_Work task_
Exactly as written, transcribe each record below.

_Data listing_
____
Relaxed structures: Sc4In2GaN7

A uniaxial stress strained Sc4In2GaN7 along [001]. Positive strain is tensile. The atoms and the rest of the lattice relaxed, so that the only stress is the imposed one.

Sc4In2GaN7 (I4mm), relaxed in PBEsol (VASP):
{"group": "I4mm", "cell": {"a": 3.189, "c": 31.422}, "sites": [["Ga", "2a", 0, 0, 0.286], ["In", "2a", 0, 0, 0.4274], ["In", "2a", 0, 0, 0.716], ["N", "2a", 0, 0, 0.0726], ["N", "2a", 0, 0, 0.218], ["N", "2a", 0, 0, 0.3527], ["N", "2a", 0, 0, 0.5025], ["N", "2a", 0, 0, 0.6419], ["N", "2a", 0, 0, 0.7858], ["N", "2a", 0, 0, 0.9279], ["Sc", "2a", 0, 0, 0.0009], ["Sc", "2a", 0, 0, 0.1432], ["Sc", "2a", 0, 0, 0.5721], ["Sc", "2a", 0, 0, 0.8531]]}

Sc4In2GaN7 (I4mm), +0.8% uniaxial strain along [001], relaxed in r2SCAN (VASP):
{"group": "I4mm", "cell": {"a": 3.201, "c": 31.813}, "sites": [["Ga", "2a", 0, 0, 0.2859], ["In", "2a", 0, 0, 0.4272], ["In", "2a", 0, 0, 0.7164], ["N", "2a", 0, 0, 0.0727], ["N", "2a", 0, 0, 0.2183], ["N", "2a", 0, 0, 0.3524], ["N", "2a", 0, 0, 0.5023], ["N", "2a", 0, 0, 0.6423], ["N", "2a", 0, 0, 0.7858], ["N", "2a", 0, 0, 0.9278], ["Sc", "2a", 0, 0, 0.0007], ["Sc", "2a", 0, 0, 0.1434], ["Sc", "2a", 0, 0, 0.5722], ["Sc", "2a", 0, 0, 0.8527]]}

Sc4In2GaN7 (I4mm), +0.8% uniaxial strain along [001], relaxed in PBEsol (VASP):
{"group": "I4mm", "cell": {"a": 3.182, "c": 31.673}, "sites": [["Ga", "2a", 0, 0, 0.2859], ["In", "2a", 0, 0, 0.4274], ["In", "2a", 0, 0, 0.716], ["N", "2a", 0, 0, 0.0726], ["N", "2a", 0, 0, 0.218], ["N", "2a", 0, 0, 0.3526], ["N", "2a", 0, 0, 0.5027], ["N", "2a", 0, 0, 0.6418], ["N", "2a", 0, 0, 0.7859], ["N", "2a", 0, 0, 0.928], ["Sc", "2a", 0, 0, 0.001], ["Sc", "2a", 0, 0, 0.143], ["Sc", "2a", 0, 0, 0.5721], ["Sc", "2a", 0, 0, 0.853]]}

Sc4In2GaN7 (I4mm), +1.6% uniaxial strain along [001], relaxed in r2SCAN (VASP):
{"group": "I4mm", "cell": {"a": 3.194, "c": 32.066}, "sites": [["Ga", "2a", 0, 0, 0.2858], ["In", "2a", 0, 0, 0.4272], ["In", "2a", 0, 0, 0.7165], ["N", "2a", 0, 0, 0.0727], ["N", "2a", 0, 0, 0.2183], ["N", "2a", 0, 0, 0.3523], ["N", "2a", 0, 0, 0.5024], ["N", "2a", 0, 0, 0.6423], ["N", "2a", 0, 0, 0.7858], ["N", "2a", 0, 0, 0.9279], ["Sc", "2a", 0, 0, 0.0008], ["Sc", "2a", 0, 0, 0.1432], ["Sc", "2a", 0, 0, 0.5722], ["Sc", "2a", 0, 0, 0.8525]]}

Sc4In2GaN7 (I4mm), +1.6% uniaxial strain along [001], relaxed in PBEsol (VASP):
{"group": "I4mm", "cell": {"a": 3.176, "c": 31.924}, "sites": [["Ga", "2a", 0, 0, 0.2859], ["In", "2a", 0, 0, 0.4275], ["In", "2a", 0, 0, 0.7161], ["N", "2a", 0, 0, 0.0726], ["N", "2a", 0, 0, 0.218], ["N", "2a", 0, 0, 0.3526], ["N", "2a", 0, 0, 0.5028], ["N", "2a", 0, 0, 0.6417], ["N", "2a", 0, 0, 0.7859], ["N", "2a", 0, 0, 0.9282], ["Sc", "2a", 0, 0, 0.0011], ["Sc", "2a", 0, 0, 0.1427], ["Sc", "2a", 0, 0, 0.5721], ["Sc", "2a", 0, 0, 0.8528]]}

Sc4In2GaN7 (I4mm), +2.4% uniaxial strain along [001], relaxed in r2SCAN (VASP):
{"group": "I4mm", "cell": {"a": 3.188, "c": 32.318}, "sites": [["Ga", "2a", 0, 0, 0.2859], ["In", "2a", 0, 0, 0.4273], ["In", "2a", 0, 0, 0.7165], ["N", "2a", 0, 0, 0.0727], ["N", "2a", 0, 0, 0.2183], ["N", "2a", 0, 0, 0.3524], ["N", "2a", 0, 0, 0.5026], ["N", "2a", 0, 0, 0.6421], ["N", "2a", 0, 0, 0.7859], ["N", "2a", 0, 0, 0.928], ["Sc", "2a", 0, 0, 0.0009], ["Sc", "2a", 0, 0, 0.1429], ["Sc", "2a", 0, 0, 0.5721], ["Sc", "2a", 0, 0, 0.8524]]}

Sc4In2GaN7 (I4mm), +2.4% uniaxial strain along [001], relaxed in PBEsol (VASP):
{"group": "I4mm", "cell": {"a": 3.17, "c": 32.175}, "sites": [["Ga", "2a", 0, 0, 0.2859], ["In", "2a", 0, 0, 0.4275], ["In", "2a", 0, 0, 0.7161], ["N", "2a", 0, 0, 0.0726], ["N", "2a", 0, 0, 0.218], ["N", "2a", 0, 0, 0.3526], ["N", "2a", 0, 0, 0.503], ["N", "2a", 0, 0, 0.6416], ["N", "2a", 0, 0, 0.7859], ["N", "2a", 0, 0, 0.9283], ["Sc", "2a", 0, 0, 0.0013], ["Sc", "2a", 0, 0, 0.1425], ["Sc", "2a", 0, 0, 0.5721], ["Sc", "2a", 0, 0, 0.8527]]}

Sc4In2GaN7 (I4mm), +2.4% uniaxial strain along [001], other dimensions held, relaxed in r2SCAN (VASP):
{"group": "I4mm", "cell": {"a": 3.208, "c": 32.318}, "sites": [["Ga", "2a", 0, 0, 0.2858], ["In", "2a", 0, 0, 0.4272], ["In", "2a", 0, 0, 0.7166], ["N", "2a", 0, 0, 0.0727], ["N", "2a", 0, 0, 0.2185], ["N", "2a", 0, 0, 0.3523], ["N", "2a", 0, 0, 0.5026], ["N", "2a", 0, 0, 0.6422], ["N", "2a", 0, 0, 0.7858], ["N", "2a", 0, 0, 0.928], ["Sc", "2a", 0, 0, 0.0009], ["Sc", "2a", 0, 0, 0.1429], ["Sc", "2a", 0, 0, 0.5721], ["Sc", "2a", 0, 0, 0.8523]]}

Sc4In2GaN7 (I4mm), +2.4% uniaxial strain along [001], other dimensions held, relaxed in PBEsol (VASP):
{"group": "I4mm", "cell": {"a": 3.189, "c": 32.175}, "sites": [["Ga", "2a", 0, 0, 0.2858], ["In", "2a", 0, 0, 0.4275], ["In", "2a", 0, 0, 0.7162], ["N", "2a", 0, 0, 0.0727], ["N", "2a", 0, 0, 0.2181], ["N", "2a", 0, 0, 0.3525], ["N", "2a", 0, 0, 0.503], ["N", "2a", 0, 0, 0.6416], ["N", "2a", 0, 0, 0.7859], ["N", "2a", 0, 0, 0.9283], ["Sc", "2a", 0, 0, 0.0012], ["Sc", "2a", 0, 0, 0.1425], ["Sc", "2a", 0, 0, 0.5721], ["Sc", "2a", 0, 0, 0.8525]]}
____
_Task output_
Relaxed structures: Sc4In2GaN7

A uniaxial stress strained Sc4In2GaN7 along [001]. Positive strain is tensile. The atoms and the rest of the lattice relaxed, so that the only stress is the imposed one.

Sc4In2GaN7 (I4mm), relaxed in PBEsol (VASP):
{"group": "I4mm", "cell": {"a": 3.189, "c": 31.422}, "sites": [["Ga", "2a", 0, 0, 0.286], ["In", "2a", 0, 0, 0.4274], ["In", "2a", 0, 0, 0.716], ["N", "2a", 0, 0, 0.0726], ["N", "2a", 0, 0, 0.218], ["N", "2a", 0, 0, 0.3527], ["N", "2a", 0, 0, 0.5025], ["N", "2a", 0, 0, 0.6419], ["N", "2a", 0, 0, 0.7858], ["N", "2a", 0, 0, 0.9279], ["Sc", "2a", 0, 0, 0.0009], ["Sc", "2a", 0, 0, 0.1432], ["Sc", "2a", 0, 0, 0.5721], ["Sc", "2a", 0, 0, 0.8531]]}

Sc4In2GaN7 (I4mm), +0.8% uniaxial strain along [001], relaxed in r2SCAN (VASP):
{"group": "I4mm", "cell": {"a": 3.201, "c": 31.813}, "sites": [["Ga", "2a", 0, 0, 0.2859], ["In", "2a", 0, 0, 0.4272], ["In", "2a", 0, 0, 0.7164], ["N", "2a", 0, 0, 0.0727], ["N", "2a", 0, 0, 0.2183], ["N", "2a", 0, 0, 0.3524], ["N", "2a", 0, 0, 0.5023], ["N", "2a", 0, 0, 0.6423], ["N", "2a", 0, 0, 0.7858], ["N", "2a", 0, 0, 0.9278], ["Sc", "2a", 0, 0, 0.0007], ["Sc", "2a", 0, 0, 0.1434], ["Sc", "2a", 0, 0, 0.5722], ["Sc", "2a", 0, 0, 0.8527]]}

Sc4In2GaN7 (I4mm), +0.8% uniaxial strain along [001], relaxed in PBEsol (VASP):
{"group": "I4mm", "cell": {"a": 3.182, "c": 31.673}, "sites": [["Ga", "2a", 0, 0, 0.2859], ["In", "2a", 0, 0, 0.4274], ["In", "2a", 0, 0, 0.716], ["N", "2a", 0, 0, 0.0726], ["N", "2a", 0, 0, 0.218], ["N", "2a", 0, 0, 0.3526], ["N", "2a", 0, 0, 0.5027], ["N", "2a", 0, 0, 0.6418], ["N", "2a", 0, 0, 0.7859], ["N", "2a", 0, 0, 0.928], ["Sc", "2a", 0, 0, 0.001], ["Sc", "2a", 0, 0, 0.143], ["Sc", "2a", 0, 0, 0.5721], ["Sc", "2a", 0, 0, 0.853]]}

Sc4In2GaN7 (I4mm), +1.6% uniaxial strain along [001], relaxed in r2SCAN (VASP):
{"group": "I4mm", "cell": {"a": 3.194, "c": 32.066}, "sites": [["Ga", "2a", 0, 0, 0.2858], ["In", "2a", 0, 0, 0.4272], ["In", "2a", 0, 0, 0.7165], ["N", "2a", 0, 0, 0.0727], ["N", "2a", 0, 0, 0.2183], ["N", "2a", 0, 0, 0.3523], ["N", "2a", 0, 0, 0.5024], ["N", "2a", 0, 0, 0.6423], ["N", "2a", 0, 0, 0.7858], ["N", "2a", 0, 0, 0.9279], ["Sc", "2a", 0, 0, 0.0008], ["Sc", "2a", 0, 0, 0.1432], ["Sc", "2a", 0, 0, 0.5722], ["Sc", "2a", 0, 0, 0.8525]]}

Sc4In2GaN7 (I4mm), +1.6% uniaxial strain along [001], relaxed in PBEsol (VASP):
{"group": "I4mm", "cell": {"a": 3.176, "c": 31.924}, "sites": [["Ga", "2a", 0, 0, 0.2859], ["In", "2a", 0, 0, 0.4275], ["In", "2a", 0, 0, 0.7161], ["N", "2a", 0, 0, 0.0726], ["N", "2a", 0, 0, 0.218], ["N", "2a", 0, 0, 0.3526], ["N", "2a", 0, 0, 0.5028], ["N", "2a", 0, 0, 0.6417], ["N", "2a", 0, 0, 0.7859], ["N", "2a", 0, 0, 0.9282], ["Sc", "2a", 0, 0, 0.0011], ["Sc", "2a", 0, 0, 0.1427], ["Sc", "2a", 0, 0, 0.5721], ["Sc", "2a", 0, 0, 0.8528]]}

Sc4In2GaN7 (I4mm), +2.4% uniaxial strain along [001], relaxed in r2SCAN (VASP):
{"group": "I4mm", "cell": {"a": 3.188, "c": 32.318}, "sites": [["Ga", "2a", 0, 0, 0.2859], ["In", "2a", 0, 0, 0.4273], ["In", "2a", 0, 0, 0.7165], ["N", "2a", 0, 0, 0.0727], ["N", "2a", 0, 0, 0.2183], ["N", "2a", 0, 0, 0.3524], ["N", "2a", 0, 0, 0.5026], ["N", "2a", 0, 0, 0.6421], ["N", "2a", 0, 0, 0.7859], ["N", "2a", 0, 0, 0.928], ["Sc", "2a", 0, 0, 0.0009], ["Sc", "2a", 0, 0, 0.1429], ["Sc", "2a", 0, 0, 0.5721], ["Sc", "2a", 0, 0, 0.8524]]}

Sc4In2GaN7 (I4mm), +2.4% uniaxial strain along [001], relaxed in PBEsol (VASP):
{"group": "I4mm", "cell": {"a": 3.17, "c": 32.175}, "sites": [["Ga", "2a", 0, 0, 0.2859], ["In", "2a", 0, 0, 0.4275], ["In", "2a", 0, 0, 0.7161], ["N", "2a", 0, 0, 0.0726], ["N", "2a", 0, 0, 0.218], ["N", "2a", 0, 0, 0.3526], ["N", "2a", 0, 0, 0.503], ["N", "2a", 0, 0, 0.6416], ["N", "2a", 0, 0, 0.7859], ["N", "2a", 0, 0, 0.9283], ["Sc", "2a", 0, 0, 0.0013], ["Sc", "2a", 0, 0, 0.1425], ["Sc", "2a", 0, 0, 0.5721], ["Sc", "2a", 0, 0, 0.8527]]}

Sc4In2GaN7 (I4mm), +2.4% uniaxial strain along [001], other dimensions held, relaxed in r2SCAN (VASP):
{"group": "I4mm", "cell": {"a": 3.208, "c": 32.318}, "sites": [["Ga", "2a", 0, 0, 0.2858], ["In", "2a", 0, 0, 0.4272], ["In", "2a", 0, 0, 0.7166], ["N", "2a", 0, 0, 0.0727], ["N", "2a", 0, 0, 0.2185], ["N", "2a", 0, 0, 0.3523], ["N", "2a", 0, 0, 0.5026], ["N", "2a", 0, 0, 0.6422], ["N", "2a", 0, 0, 0.7858], ["N", "2a", 0, 0, 0.928], ["Sc", "2a", 0, 0, 0.0009], ["Sc", "2a", 0, 0, 0.1429], ["Sc", "2a", 0, 0, 0.5721], ["Sc", "2a", 0, 0, 0.8523]]}

Sc4In2GaN7 (I4mm), +2.4% uniaxial strain along [001], other dimensions held, relaxed in PBEsol (VASP):
{"group": "I4mm", "cell": {"a": 3.189, "c": 32.175}, "sites": [["Ga", "2a", 0, 0, 0.2858], ["In", "2a", 0, 0, 0.4275], ["In", "2a", 0, 0, 0.7162], ["N", "2a", 0, 0, 0.0727], ["N", "2a", 0, 0, 0.2181], ["N", "2a", 0, 0, 0.3525], ["N", "2a", 0, 0, 0.503], ["N", "2a", 0, 0, 0.6416], ["N", "2a", 0, 0, 0.7859], ["N", "2a", 0, 0, 0.9283], ["Sc", "2a", 0, 0, 0.0012], ["Sc", "2a", 0, 0, 0.1425], ["Sc", "2a", 0, 0, 0.5721], ["Sc", "2a", 0, 0, 0.8525]]}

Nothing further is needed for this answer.